Estimation of conditionally convergent series

I wonder if given any conditionally convergent series $$S=\sum_{k=1}^{\infty}a_k$$ we can do the estimation related to the triangular inequality and $$\textit{reordering}$$ the series, i.e., \begin{align} \left|S=\sum_{k=1}^{\infty}a_k\right|\leq\left|\sum_{k=1}^{\infty}a_{2k}+\sum_{k=1}^{\infty}a_{2k+1}\right|\leq\left|\sum_{k=1}^{\infty}a_{2k}\right|+\left|\sum_{k=1}^{\infty}a_{2k+1}\right|? \end{align} If we assume that $$\sum_{k=1}^{\infty}a_{2k}$$ &$$\sum_{k=1}^{\infty}a_{2k+1}$$ are both well defined and can be eual to $$\infty$$ does the triangular inequality hold?

Also, is there any good reference that we can know more about conditionally convergent series like how to know that how much cancellation of each term we can get or when we can know more about periodicity of "sign" like harmonic / alternating series ?

• The expression $\sum_{k=1}^{\infty} a_{2k} + \sum_{k=1}^{\infty} a_{2k+1}$ may not be defined due to $\infty - \infty$ issues, such as when $a_k=(-1)^k/k$. Also, what is meant by your "..." at the end ? – Michael Oct 23 '18 at 1:52
• @Michael I fixed it.
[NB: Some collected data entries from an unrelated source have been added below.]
Relaxed point defects in Ge2AsTe6 (C2/c)

Each is one defect in a periodic cell, named by the atoms that it adds and removes. Nearby atoms may have rearranged, and its site needn't be the most stable one. Unless it was free, the lattice is the bulk crystal's, which may come from another functional.

One interstitial As atom (As9Ge16Te48), relaxed in r2SCAN+rVV10 with the lattice free:
73
Lattice="3.4242 -11.4282 -6.2858 -6.9927 -0.1761 12.8041 -21.0543 22.7671 12.5156" pbc="T T T"
Te -0.101 -6.903 -3.529
Te -1.825 -4.657 -0.453
Te -0.935 -1.061 -0.149
Te -5.391 -1.166 0.421
As -0.722 -6.565 1.303
Ge -5.684 -4.241 2.511
Te -3.305 -3.129 2.713
Te -3.359 -7.031 2.858
Te -2.671 0.993 3.118
Te -7.843 4.62 3.267
Ge -4.937 -0.816 3.487
Te -7.051 1.103 3.705
Te -7.193 -2.541 3.772
As -9.799 0.793 4.949
Te -5.168 3.071 5.808
Te -12.234 8.866 5.831
Te -5.385 -4.835 5.997
Ge -7.381 4.74 6.048
Te -11.443 4.6 6.057
Te -5.196 -8.589 6.151
Te -4.495 -1.055 6.243
Te -9.633 6.798 6.235
Ge -14.542 10.403 6.175
Ge -13.64 6.565 6.553
Ge -6.71 0.793 6.683
Te -8.788 -1.2 6.864
Te -8.939 2.505 6.915
As -11.449 10.567 7.932
Te -14.08 10.171 9.042
Te -13.883 13.834 8.967
Te -6.913 -3.351 9.062
Te -13.183 6.46 9.297
Ge -16.171 12.257 9.316
Ge -9.176 -5.07 9.435
Te -6.239 0.867 9.477
Ge -15.3 16.125 9.545
Te -11.783 3.976 9.686
Te -18.416 10.305 9.689
Ge -8.391 -1.085 9.818
Te -17.64 14.575 9.89
Te -10.686 -2.747 10.094
As -9.107 5.135 10.086
Te -10.588 0.952 10.162
As -20.039 18.026 10.817
As -13.274 0.565 11.287
Te -15.657 8.763 12.23
Te -15.79 12.473 12.264
Te -14.989 4.473 12.468
Ge -18.008 10.316 12.517
Ge -17.134 6.501 12.843
Ge -10.976 4.413 12.884
Te -13.048 6.424 12.875
Te -20.237 12.274 12.928
Te -19.282 15.871 12.935
Ge -10.193 0.642 13.121
Te -19.407 19.538 13.055
Te -12.495 2.224 13.46
As -14.964 10.382 14.38
Te -17.477 13.718 15.341
Te -17.512 10.102 15.476
Te -16.681 6.504 15.676
Ge -19.92 12.108 15.808
Ge -18.949 16.012 15.944
Te -21.958 10.191 16.066
Te -21.047 18.157 16.235
Te -21.221 14.455 16.286
As -23.558 17.841 17.309
Te -19.308 12.301 18.672
Te -23.696 12.157 19.272
Te -22.845 15.784 19.367
Te -22.895 19.479 19.474
As -25.337 15.98 20.541
Te -24.511 18.093 22.595

Relaxed crystal structures

KNiAsO4 (R-3), relaxed in r2SCAN+rVV10:
{"group": "R-3", "cell": {"a": 4.958, "c": 28.505}, "sites": [["K", "6c", 0, 0, 0.2889], ["Ni", "6c", 0, 0, 0.1654], ["As", "6c", 0, 0, 0.5607], ["O", "6c", 0, 0, 0.6193], ["O", "18f", 0.3283, 0.992, 0.2085]]}

Al3AsO6 (R-3), relaxed in r2SCAN+rVV10:
{"group": "R-3", "cell": {"a": 4.748, "c": 32.035}, "sites": [["Al", "6c", 0, 0, 0.3249], ["Al", "6c", 0, 0, 0.0633], ["Al", "6c", 0, 0, 0.4059], ["As", "6c", 0, 0, 0.2069], ["O", "18f", 0.6437, 0.6717, 0.0338], ["O", "18f", 0.676, 1.0039, 0.1]]}

Al3AsO6 (P-3), relaxed in r2SCAN+rVV10:
{"group": "P-3", "cell": {"a": 4.748, "c": 10.638}, "sites": [["Al", "2d", "1/3", "2/3", 0.9747], ["Al", "2c", 0, 0, 0.1905], ["Al", "2d", "1/3", "2/3", 0.2186], ["As", "2d", "1/3", "2/3", 0.6196], ["O", "6g", 0.6436, 0.6717, 0.1017], ["O", "6g", 0.6767, 0.0044, 0.301]]}

Al3AsO6 (R3), relaxed in r2SCAN+rVV10:
{"group": "R3", "cell": {"a": 4.734, "c": 32.26}, "sites": [["Al", "3a", 0, 0, 0.3333], ["Al", "3a", 0, 0, 0.6666], ["Al", "3a", 0, 0, 0.0628], ["Al", "3a", 0, 0, 0.9371], ["Al", "3a", 0, 0, 0.4087], ["Al", "3a", 0, 0, 0.258], ["As", "3a", 0, 0, 0.7934], ["As", "3a", 0, 0, 0.5399], ["O", "9b", 0.6459, 0.6638, 0.0344], ["O", "9b", 0.3361, 0.3541, 0.9655], ["O", "9b", 0.6789, 0.0037, 0.1007], ["O", "9b", 0.9967, 0.3219, 0.8991]]}

Relaxed crystal structures

AlSe (P63/mmc), relaxed in r2SCAN+rVV10:
{"group": "P6_3/mmc", "cell": {"a": 3.744, "c": 16.448}, "sites": [["Al", "4e", 0, 0, 0.1717], ["Se", "4f", "1/3", "2/3", 0.1021]]}

InS (P63/mmc), relaxed in r2SCAN:
{"group": "P6_3/mmc", "cell": {"a": 3.887, "c": 16.815}, "sites": [["In", "4e", 0, 0, 0.1667], ["S", "4f", "1/3", "2/3", 0.0975]]}

Relaxed structures: BaAl4

Hydrostatic pressure was applied to BaAl4. The atoms and the lattice relaxed at each pressure.

BaAl4 (I4/mmm), at 1 GPa, relaxed in r2SCAN (VASP):
{"group": "I4/mmm", "cell": {"a": 4.528, "c": 11.282}, "sites": [["Al", "4d", 0, 0.5, 0.25], ["Al", "4e", 0, 0, 0.3808], ["Ba", "2a", 0, 0, 0]]}

BaAl4 (I4/mmm), at 1 GPa, relaxed in PBEsol (GPAW):
{"group": "I4/mmm", "cell": {"a": 4.488, "c": 11.233}, "sites": [["Al", "4d", 0, 0.5, 0.25], ["Al", "4e", 0, 0, 0.382], ["Ba", "2a", 0, 0, 0]]}

BaAl4 (I4/mmm), at 1 GPa, relaxed in SCAN (VASP):
{"group": "I4/mmm", "cell": {"a": 4.526, "c": 11.236}, "sites": [["Al", "4d", 0, 0.5, 0.25], ["Al", "4e", 0, 0, 0.381], ["Ba", "2a", 0, 0, 0]]}

BaAl4 (I4/mmm), at 1 GPa, relaxed in PBE+D3(BJ) (CP2K):
{"group": "I4/mmm", "cell": {"a": 4.479, "c": 11.217}, "sites": [["Al", "4d", 0, 0.5, 0.25], ["Al", "4e", 0, 0, 0.3815], ["Ba", "2a", 0, 0, 0]]}

BaAl4 (I4/mmm), at 2 GPa, relaxed in SCAN (VASP):
{"group": "I4/mmm", "cell": {"a": 4.497, "c": 11.192}, "sites": [["Al", "4d", 0, 0.5, 0.25], ["Al", "4e", 0, 0, 0.3813], ["Ba", "2a", 0, 0, 0]]}

BaAl4 (I4/mmm), at 2 GPa, relaxed in PBE+D3(BJ) (CP2K):
{"group": "I4/mmm", "cell": {"a": 4.451, "c": 11.17}, "sites": [["Al", "4d", 0, 0.5, 0.25], ["Al", "4e", 0, 0, 0.3818], ["Ba", "2a", 0, 0, 0]]}

BaAl4 (I4/mmm), at 4 GPa, relaxed in SCAN (VASP):
{"group": "I4/mmm", "cell": {"a": 4.445, "c": 11.112}, "sites": [["Al", "4d", 0, 0.5, 0.25], ["Al", "4e", 0, 0, 0.3817], ["Ba", "2a", 0, 0, 0]]}

BaAl4 (I4/mmm), at 4 GPa, relaxed in PBE+D3(BJ) (CP2K):
{"group": "I4/mmm", "cell": {"a": 4.401, "c": 11.088}, "sites": [["Al", "4d", 0, 0.5, 0.25], ["Al", "4e", 0, 0, 0.3822], ["Ba", "2a", 0, 0, 0]]}

Relaxed structures: Ge2AsP

Biaxial strain was applied to a sheet of Ge2AsP in its plane. Positive strain is tensile. Only the atoms relaxed in the strained cells.

A sheet of Ge2AsP, relaxed in PBE (GPAW):
12
Lattice="11.0736 0.0043 0 -0.6314 3.6814 0 0 0 18.0068" pbc="T T F"
P 8.32 1.427 6.492
As 4.633 2.689 7.022
P 0.842 0.144 7.205
Ge 7.004 3.096 7.589
Ge 10.253 1.758 7.812
Ge 4.515 0.774 8.589
Ge 2.141 0.367 9.209
Ge 6.909 3.08 10.082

Thank you. If the both are infinity then we still can bound $S$ by infinity right? – Thomas Oct 23 '18 at 1:57

Note that you need to re-index so that you include $$a_1$$.
Suppose $$\sum_{n=1}^{\infty} a_n$$, $$\sum_{k=1}^{\infty} a_{2k}$$, and $$\sum_{k=1}^{\infty} a_{2k-1}$$ are all well defined (possibly infinite) and at most one of the two sums $$\sum_{k=1}^{\infty} a_{2k}$$, and $$\sum_{k=1}^{\infty} a_{2k-1}$$ has an infinite value (either $$\infty$$ or $$-\infty$$). Then $$\sum_{n=1}^{\infty} a_n = \sum_{n=1}^{\infty} a_{2k} + \sum_{k=1}^{\infty}a_{2k-1}$$ and $$\left|\sum_{n=1}^{\infty} a_n\right| \leq \left|\sum_{n=1}^{\infty} a_{2k}\right| + \left|\sum_{k=1}^{\infty}a_{2k-1}\right|$$
Proof: For each positive integer $$M$$ we have $$\sum_{n=1}^{2M} a_{n} = \sum_{k=1}^{M}a_{2k} + \sum_{k=1}^{M}a_{2k-1} \quad (Eq. *)$$ Taking limits as $$M\rightarrow\infty$$ and noting that the right-hand-side avoids the undefined case of $$\infty-\infty$$ gives the first equality. On the other hand, taking absolute values of both sides of Eq. (*) and using the triangle inequality gives $$\left|\sum_{n=1}^{2M} a_{n}\right| \leq \left|\sum_{k=1}^{M}a_{2k}\right| + \left|\sum_{k=1}^{M}a_{2k-1}\right|$$ Taking limits as $$M\rightarrow\infty$$ completes the proof. $$\Box$$